Sir Malcolm Knox, translator of Hegel, held the Chair of Moral Philosophy from 1936 until 1953. He was at that time Vice-Principal, and on the Principal's death in office, Knox became Principal of the University of St Andrews, until its bifurcation into the Universities of St Andrews and Dundee in 1966, after which he is reported to have said that he could not preside over half a university.

Portrait of Sir Malcom Knox by H. Andrew Freeth, 1966,
from the University's collection.
It hangs outside the upper Library in St. Mary's.
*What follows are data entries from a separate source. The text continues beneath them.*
crystal, space group, case, functional, remark, valence band maximum below the vacuum level [eV]
C₉H₁₂N₂O (102̄) surface, "P2₁, no. 4", from the bulk band edges, ML-HSE, -, 5.8
O8 Sr2 Zr3 (110) surface, "C2/m, no. 12", from the bulk band edges, ML-r²SCAN, -, 6.0
O9 P3 Y1 (100) surface, "P2₁/m, no. 11", from the bulk band edges, ML-HSE, -, 9.4
Ba1 Ge2 Mg1 O8 Sr2 (101̄1) surface, "P3̄, no. 147", from the bulk band edges, ML-HSE, -, 6.0
Cs1 Cu1 K2 O2 (103) surface, "I4/mmm, no. 139", from the bulk band edges, ML-HSE, -, 2.5
Cd1 Na1 Te3 Tm1 (021) surface, "Cmcm, no. 63", from the bulk band edges, ML-r2SCAN+rVV10, 4f levels left out, 5.0
Mn3 Nb6 O11 (101̄0) surface, "P3̄m1, no. 164", from the bulk band edges, ML-HSE, -, 4.3
B2 Cd1 O6 Sr2 (201̄) surface, "C2/m, no. 12", from the bulk band edges, ML-HSE, -, 7.0
O4 Sb1 Ta1 (001) surface, "P1̄, no. 2", from the bulk band edges, ML-HSE, -, 6.5
Ga2 O7 Ra1 Sb2 (101̄1) surface, "R32, no. 155", from the bulk band edges, ML-r²SCAN, -, 5.7
LiZnVO4, Pna21, "(100) surface, from the bulk band edges", ML-HSE, -, 8.2
CrTiO4(SO4), P1, "(2-10) surface, from the bulk band edges", ML-r²SCAN, -, 8.8
Sr2TeO5, Cmcm, "(021) surface, from the bulk band edges", ML-HSE, -, 5.8
Rb4PdAs2S8, P-1, "(001) surface, from the bulk band edges", ML-HSE, -, 5.3
F7 Li1 Sb2 (100) surface, "C2/c, no. 15", from the bulk band edges, ML-HSE, -, 7.9
Ca1 Cr1 F6 (010) surface, "C2/m, no. 12", from the bulk band edges, ML-r2SCAN+U, -, 8.5
ordered ZnTe₀.₅S₀.₅ (112) surface, "P4̄m2, no. 115", from the bulk band edges, ML-HSE, -, 5.8
As4 Ba4 Ti1 (110) surface, "P4̄3n, no. 218", from the bulk band edges, ML-HSE, -, 3.0
Ag3 Hg1 O4 V1 (112̄0) surface, "R3m, no. 160", from the bulk band edges, ML-r²SCAN, -, 5.5
NaGeBiTeO7, P21/c, "(10-1) surface, from the bulk band edges", ML-HSE, -, 7.4
F4 Na1 P1 Sr2 (111) surface, "Pmm2, no. 25", from the bulk band edges, ML-HSE, -, 3.2
Cu1 F1 Se1 Sr1 (100) surface, "P4/nmm, no. 129", from the bulk band edges, ML-HSE, -, 4.1
t-ZrO₂ (101) surface, -, from the bulk band edges, ML-r²SCAN, -, 7.5
Ag3 Rh1 S3 (010) surface, "P2₁2₁2₁, no. 19", from the bulk band edges, ML-r²SCAN, -, 5.8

A.D. Woozley, Chair of Moral Philosophy 1954-67

A.D. Woozley succeeded Knox as Professor of Moral Philosophy in 1954. He had been a Fellow of Queen’s College, Oxford. He left St Andrews in 1967, and taught at the University of Virginia until retiring in 1983. He was the author of Theory of Knowledge (1949) and of Law and Obedience (1979), and, with R.C. Cross, of Plato’s Republic: A Philosophical Commentary (1964). He also published an edition of Thomas Reid’s Essays on the Intellectual Powers of Man (1941) and of John Locke’s Essay Concerning Human Understanding (1964). He was the Editor of The Philosophical Quarterly from 1957 to 1962. Among his contributions to philosophy at St Andrews was his arranging for the two philosophy departments, which hitherto had had no close association, to move to Edgecliffe, where for the first time they had a building to themselves and a common library. Before coming to St Andrews, he had, with Tony Honoré, inaugurated the teaching of law and philosophy at Oxford.(See ‘Our 1951 Reading List’ at Legal Philosophy in Oxford.)

Tony Woozley, photographed by Mary Bernard



Bernard Mayo, Chair of Moral Philosophy 1967-83



Photograph of Bernard Mayo
taken in 1984 (courtesy of St.
Andrews University Library).
Bernard Mayo came to St Andrews in 1968 from Birmingham, where he had been editor of Analysisfrom 1956 until 1965. In 1973 he took over as Editor of The Philosophical Quarterly, which had been founded in 1950 at St Andrews by Malcolm Knox, and edited it until 1980. He retired in 1983, and died in February 2000.

He published The Logic of Personality in 1952, Ethics and the Moral Life in 1958, and The Philosophy of Right and Wrong in 1986. Perhaps his most famous article is 'The Open Future', Mind 71, 1962, 1-14.